You mentioned in the solns. that the volume displaced equals the area of the tank and the height. Can you please show this by equations? I can't seem to see the connetion.

Thinking... I understand that pressure is force over area and buoyant force is density times volume displaced times gravity, and pressure is also delta h times gravity times density, but where does area come in?

[matthew]

okay I got problem I asked, but still dont't know why we are using the 10^3 instead of 1kg/m^3? Otherwise everything else made sense.

Basically this problem wants you to be able to remember the buoyant force formula, the pressure (force over area) and pressure depth eqn and put them equal to each other. The rest is just plug and move on.

[admin]

8 - 20% of Physical Sciences real MCAT CBT questions involve calculations. Sometimes it will just be "plug and chug" but sometimes you have to visualize the problem in order for it to make sense.

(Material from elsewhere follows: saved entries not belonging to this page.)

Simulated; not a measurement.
{"formula": "LiEuP3O9", "space_group": "P-1", "property": "orbital make-up of the electronic states", "method": {"name": "r²SCAN, with Löwdin's projections of the states", "program": "our DFT code", "known_error": "In our tests on 61 crystals, our DFT code and VASP agreed within 0.05 eV on a centre and 1 point on a share nine times in ten, but another choice of orbitals often changes a share by 10 to 60% of itself, and typically moves a centre by 0.1 eV, or by 0.3 for an early metal's d and 0.7 for a metal's p."}, "notes": ["Our DFT code projects the states on free atoms' orbitals, made orthogonal by Löwdin's method, and our own script averages over energy, so counts and shares are approximate.", "A shell's centre is the mean energy of the middle 80% of its filled states, over all its element's atoms, and its marks are the means around their 10% and 90% points. Its count includes its share of the bonds, so a formally empty shell has one too.", "Energies are from the valence-band top, and states are counted down to −12 eV. A shell may have gaps between its marks, so its centre is a mean and needn't be a level. Weight in a distant band can pull a mark far out, and the centre too.", "The shares of the highest filled and the lowest empty state are means over any states that are degenerate with them. Those within 0.3 eV can differ, since a flatter band nearby can outweigh that state.", "The d shell of Eu is wide enough to take in part of the neighbours' states, so its weight in the filled states can be too high.", "These states are calculated without spin–orbit coupling, which would split Eu 4f.", "The remaining notes are on the crystal's structure and ground state.", "r²SCAN can make the volume of a compound of divalent Eu 5% too small.", "r²SCAN puts europium's filled 4f states too high, so the real gap may be much wider than r²SCAN's.", "r²SCAN can choose the wrong magnetic order, or give one to a crystal that really has none."], "caution": "Some of these results are doubtful; see the notes after them.", "values": {"filled_shells": {"Eu 5d": {"electrons_per_atom": 0.7, "centre_eV": -8.24, "lower_mark_eV": -10.8, "upper_mark_eV": -6.0}, "Eu 4f": {"electrons_per_atom": 7.0, "centre_eV": -0.07, "lower_mark_eV": -0.1, "upper_mark_eV": 0.0}, "P 3p": {"electrons_per_atom": 0.8, "centre_eV": -9.59, "lower_mark_eV": -11.1, "upper_mark_eV": -6.9}, "O 2p": {"electrons_per_atom": 4.6, "centre_eV": -7.8, "lower_mark_eV": -10.6, "upper_mark_eV": -5.9}}, "shares_within_0.3_eV_of_the_valence_band_top_percent": {"Eu 4f": 99}, "shares_within_0.3_eV_of_the_conduction_band_bottom_percent": {"Eu 5d": 5, "O 2p": 4, "P 3p": 1, "the rest": 90}, "shares_of_the_highest_filled_state_percent": {"Eu 4f": 99, "O 2p": 1}, "shares_of_the_lowest_empty_state_percent": {"Eu 5d": 5, "O 2p": 3, "P 3p": 1, "the rest": 92}, "other_spins_edge_below_the_valence_band_top_eV": 5.52, "other_spins_edge_above_the_conduction_band_bottom_eV": 0.14, "top_and_bottom_have_opposite_spins": false}, "structure": {"cell": {"a": 6.779, "b": 7.193, "c": 7.378, "alpha": 83.43, "beta": 80.38, "gamma": 81.52}, "sites": [["Li", "2i", 0.0337, 0.1747, 0.1738], ["Eu", "2i", 0.4846, 0.7713, 0.849], ["P", "2i", 0.0883, 0.6144, 0.2168], ["P", "2i", 0.2712, 0.8445, 0.4421], ["P", "2i", 0.3496, 0.2852, 0.7668], ["O", "2i", 0.1244, 0.7491, 0.0492], ["O", "2i", 0.1456, 0.3555, 0.6903], ["O", "2i", 0.1499, 0.4085, 0.2039], ["O", "2i", 0.1817, 0.6711, 0.3852], ["O", "2i", 0.2085, 0.8559, 0.644], ["O", "2i", 0.2435, 0.0141, 0.3089], ["O", "2i", 0.3342, 0.1145, 0.9023], ["O", "2i", 0.4327, 0.4399, 0.8357], ["O", "2i", 0.4882, 0.2311, 0.5753]], "relaxed_in": "r²SCAN", "starting_structure": "a guess, made by putting other elements into another crystal's structure, and relaxing or resizing it with learned potentials"}, "ground_state": {"method": "r²SCAN", "program": "our DFT code", "energy_above_hull_meV_per_atom": 21, "magnetic_order": "ferromagnetic", "kind_of_order_is_decided_in_this_method": false}, "notes_on_the_results": {"notes": ["What a shell has below the lowest energy that is counted, as in the 2s bands of N, O and F, is left out, so its count can be short. That limit may run through a band here, so the marks and centres of P 3p and O 2p may depend on it.", "The rest of the states lies in shells that aren't named, such as most elements' outer s, or in no orbital, as between the atoms. At the conduction-band bottom it is so large that the named shells are a poor description. Most metals' empty p shells aren't projected on, so their neighbours' counts and shares take in part of that weight.", "The remaining notes are on the crystal's structure and ground state.", "Going by its formulas, the lowest mixture of competing phases holds more trivalent Eu than the crystal does. r²SCAN binds that ion too weakly, and so puts the crystal too low against that mixture.", "The magnetic order is undecided, since the lowest states are too close to rank with confidence.", "The gap depends on the order: in r²SCAN and on the same k-points, another state, with opposed spins and no net moment, has a gap that is 0.07 eV wider."]}, "run_times": {"this_property": ["Our DFT code, r²SCAN single point with density of states (28 atoms, 80 k-points, 576-point k-mesh for the density of states, spin-polarised): 7.0 min on 16 vCPUs (Intel Xeon)."]}}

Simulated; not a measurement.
{"formula": "Ca2Cu4Zn3Ga", "space_group": "P-4m2", "property": "optical response and colour of a metal", "method": {"name": "r²SCAN", "program": "dft", "known_error": "In our tests on 21 metals, its reflectance near 633 nm missed the measured one by 4 percentage points in the median, but by 19 to 28 in copper, TiN and AuAl₂, and in an earlier test by 38 in VN."}, "notes": ["The spectrum is that of independent particles, without local fields or spin–orbit coupling. The free electrons' damping isn't calculated, but taken as 0.1 eV. The transitions between bands are smeared by 0.1 eV, and their lifetimes, which would smooth peaks and dips, are left out.", "A reflectance is a flat surface's at normal incidence, and the colour is that of its mirror reflection in daylight. They and ε are means over polarisations. The film is free-standing and has that mean ε, and the sunlight is AM1.5G. The sphere is far smaller than the wavelength, and a value for a range is a mean over photon energy.", "r²SCAN puts the filled d bands of Cu too high, so any transitions from them begin too low, in a true metal by some tenths of an eV.", "The lowest plasmon is taken as the first energy at which ε₁ rises through zero with an ε₂ under 2, or under 5 if that zero is sharp. The strongest peak of energy loss can lie far higher. Over 8 eV ε₁ often grazes zero, so the plasmon can be many eV wide, and another zero could have counted. Its energy hasn't been tested against measurement."], "values": {"unscreened_plasma_energy_of_free_electrons_eV": 5.79, "least_unscreened_plasma_energy_over_polarisations_eV": 4.75, "polarisation_of_plasmon_and_onset": "across c", "lowest_plasmon_eV": 11.65, "interband_onset_eV": null, "reflectance_percent": {"450 nm": 70, "550 nm": 82, "633 nm": 83, "650 nm": 83}, "permittivity_at_633_nm": {"ε1": -20, "ε2": 10}, "interband_ε2": {"0.5 eV": 108, "0.75 eV": 73, "1 eV": 41, "1.25 eV": 29, "1.5 eV": 21, "2 eV": 8.9, "3 eV": 4.6, "5 eV": 4.5}, "plasmonic_quality_−ε1/ε2_at_633_nm": 2.0, "colour_CIELAB": {"L*": 92, "a*": -2, "b*": 8, "C*": 8}, "sunlight_absorbed_by_an_opaque_piece_percent": 20, "daylight_through_a_10_nm_film_percent": 36, "width_of_hyperbolic_range_eV": 0.0, "absorption_of_a_small_sphere_in_water_um2_per_um3": {"400 to 700 nm": 25, "700 to 1350 nm": 2.3}, "mean_interband_ε2_from_800_to_2500_nm": 50}, "structure": {"cell": {"a": 4.149, "c": 10.076}, "sites": [["Ca", "2g", 0, 0.5, 0.2483], ["Cu", "1a", 0, 0, 0], ["Cu", "1b", 0.5, 0.5, 0], ["Cu", "2g", 0, 0.5, 0.6328], ["Zn", "1c", 0.5, 0.5, 0.5], ["Zn", "2g", 0, 0.5, 0.8726], ["Ga", "1d", 0, 0, 0.5]], "relaxed_in": "r²SCAN", "starting_structure": "a calculated one from the Alexandria database"}, "ground_state": {"method": "r²SCAN", "program": "dft", "energy_above_hull_meV_per_atom": 69, "magnetic_order": "none"}, "notes_on_the_results": {"notes": ["The free electrons' plasma energy is 5.79 eV (6.2 across c and 4.8 along c). The plasmon is given for light polarised across c, where the crystal conducts best. With the transitions between bands, the lowest plasmon lies at 11.65 eV, where that polarisation's ε₁ rises through zero and ε₂, with the free electrons' part, is 0.82.", "Up to 8 eV, the mean ε₂ of the transitions between bands has a local peak of 5.4 at 4.4 eV. For light polarised across c, the ε₂ of the transitions between bands is already over 1 at 0.3 eV, the lowest energy that is looked at, so no onset is given. A clear window, in which it stays under 1 just above the plasmon, is looked for only where the plasmon lies under 5 eV.", "At 633 nm, depending on the polarisation, it reflects 82% across c and 85% along c, a contrast of 2 points by the unrounded values.", "Between 0.5 and 5 eV, a small sphere of it in water absorbs with its most prominent peak at 3.60 eV, where its cross-section for each volume is 89 μm² per μm³ and ε is −3.5 + 3.9i for the polarisation that absorbs most. The sphere's plasmon needs ε₁ near −3.5 and a small ε₂.", "From 4.12 eV to 4.24 eV, ε₁ is negative for one polarisation and positive for another. But to count as hyperbolic it has to be larger in size than ε₂ in both, and no such range is 0.05 eV wide. Within that stretch it comes nearest at 4.20 eV, where ε is −1.6 + 4.5i across c and 0.25 + 6.2i along c."]}, "run_times": {"this_property": ["r²SCAN single point with independent-particle optics (10 atoms, 384 k-points, 192-point k-mesh for the optics, 139 bands, k·p interpolation between the k-points): 1.8 min on 4 vCPUs (AMD EPYC)."]}}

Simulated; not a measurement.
{"formula": "Co4Au2Si7", "space_group": "C2/m", "property": "optical response and colour of a metal", "method": {"name": "r²SCAN", "program": "dft", "known_error": "In our tests on 21 metals, its reflectance near 633 nm missed the measured one by 4 percentage points in the median, but by 19 to 28 in copper, TiN and AuAl₂, and in an earlier test by 38 in VN."}, "notes": ["The spectrum is that of independent particles, without local fields or spin–orbit coupling. The free electrons' damping isn't calculated, but taken as 0.1 eV. The transitions between bands are smeared by 0.1 eV, and their lifetimes, which would smooth peaks and dips, are left out.", "A reflectance is a flat surface's at normal incidence, and the colour is that of its mirror reflection in daylight. They and ε are means over polarisations. The film is free-standing and has that mean ε, and the sunlight is AM1.5G. The sphere is far smaller than the wavelength, and a value for a range is a mean over photon energy.", "The lowest plasmon is taken as the first energy at which ε₁ rises through zero with an ε₂ under 2, or under 5 if that zero is sharp. The strongest peak of energy loss can lie far higher. Over 8 eV ε₁ often grazes zero, so the plasmon can be many eV wide, and another zero could have counted. Its energy hasn't been tested against measurement.", "The remaining notes are on the crystal's structure and ground state.", "r²SCAN puts the magnetic metals Cr, Fe and Co too low in energy beside many of their compounds, so one that has been made can seem unstable, most of all where that element is among its competing phases."], "values": {"unscreened_plasma_energy_of_free_electrons_eV": 3.86, "least_unscreened_plasma_energy_over_polarisations_eV": 2.4, "polarisation_of_plasmon_and_onset": "in the direction in which the crystal conducts best", "lowest_plasmon_eV": 19.1, "interband_onset_eV": null, "reflectance_percent": {"450 nm": 42, "550 nm": 44, "633 nm": 50, "650 nm": 50}, "permittivity_at_633_nm": {"ε1": 4.8, "ε2": 18}, "interband_ε2": {"0.5 eV": 59, "0.75 eV": 26, "1 eV": 18, "1.25 eV": 14, "1.5 eV": 16, "2 eV": 17, "3 eV": 14, "5 eV": 12}, "colour_CIELAB": {"L*": 73, "a*": 4, "b*": 4, "C*": 5}, "sunlight_absorbed_by_an_opaque_piece_percent": 48, "daylight_through_a_10_nm_film_percent": 30, "width_of_hyperbolic_range_eV": 0.23, "absorption_of_a_small_sphere_in_water_um2_per_um3": {"400 to 700 nm": 14, "700 to 1350 nm": 5.9}, "mean_interband_ε2_from_800_to_2500_nm": 23}, "structure": {"cell": {"a": 12.68, "b": 3.702, "c": 7.91, "beta": 108.67}, "sites": [["Co", "4i", 0.1603, 0, 0.5856], ["Co", "4i", 0.5004, 0, 0.8382], ["Au", "4i", 0.3071, 0, 0.9021], ["Si", "2a", 0, 0, 0], ["Si", "4i", 0.0051, 0, 0.3395], ["Si", "4i", 0.3454, 0, 0.5904], ["Si", "4i", 0.3478, 0, 0.2463]], "relaxed_in": "r²SCAN", "starting_structure": "a guess, made by putting other elements into another crystal's structure, and relaxing or resizing it with learned potentials"}, "ground_state": {"method": "r²SCAN", "program": "dft", "energy_above_hull_meV_per_atom": 72, "magnetic_order": "none"}, "notes_on_the_results": {"notes": ["The free electrons' plasma energy is 3.86 eV (5.2 along b, 3.4 at 27° from a and 2.4 at 45° from c). The plasmon is given for light polarised in the direction in which the crystal conducts best. That polarisation's ε₁ first rises through zero at 2.08 eV, but with an ε₂ of 11 that is too damped to count as a plasmon. The lowest zero that is sharp, or has little loss, is the plasmon at 19.10 eV.", "Up to 8 eV, the mean ε₂ of the transitions between bands has a local peak of 18 at 1.9 eV. For light polarised in the direction in which the crystal conducts best, the ε₂ of the transitions between bands is already over 1 at 0.3 eV, the lowest energy that is looked at, so no onset is given. A clear window, in which it stays under 1 just above the plasmon, is looked for only where the plasmon lies under 5 eV.", "At 633 nm, by axis, ε is −0.67 + 13i along b, 0.50 + 19i at 22° from a and 14 + 21i at 41° from c. Depending on the polarisation, the reflectance runs from 48 to 53%, a contrast of 5 points.", "The absorption of a small sphere of it in water has no strong, clear peak between 0.5 and 5 eV, but rises to 38 μm² per μm³ by 5 eV. The sphere's plasmon needs ε₁ near −3.5 and a small ε₂.", "From 1.06 eV to 1.29 eV the crystal is hyperbolic: ε₁ is negative for one polarisation and positive for another, and in both larger in size than ε₂. The loss matters least at 1.17 eV, where ε is −19 + 12i along b and 13 + 9.1i at 37° from c. Its lower end is set by the positive ε₁, and just beyond it ε is 11 + 11i at 47° from c. Its upper end is set by the negative ε₁, and just beyond it ε is −11 + 11i along b."]}, "run_times": {"this_property": ["r²SCAN single point with independent-particle optics (13 atoms, 392 k-points, 196-point k-mesh for the optics, 146 bands, k·p interpolation between the k-points): 46 s on 16 vCPUs (AMD EPYC)."]}}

The passage and some previous questions have already established the relationship with the height of the water and the pressure below. Well, let's consider what happens when some wood falls into the tank. We are told that it displaces a certain volume of water. In other words, the water level of the tank must rise a bit. Once we can figure out by what height h the water rises, then we can plug and chug to determine by how much the pressure increases at the bottom.

So we know the volume of water displaced but we need the height. Well, a cylindrical tank is circular when you look at it from the top (area of a circle) and it has depth (height h). The volume in the tank, therefore, is the area of a circle (pi r^2) times h.

Known values:

Volume change: 0.5 m^3
pi : 3.14
Radius r of the tank (see passage): 8 m

Thus height h can be calculated.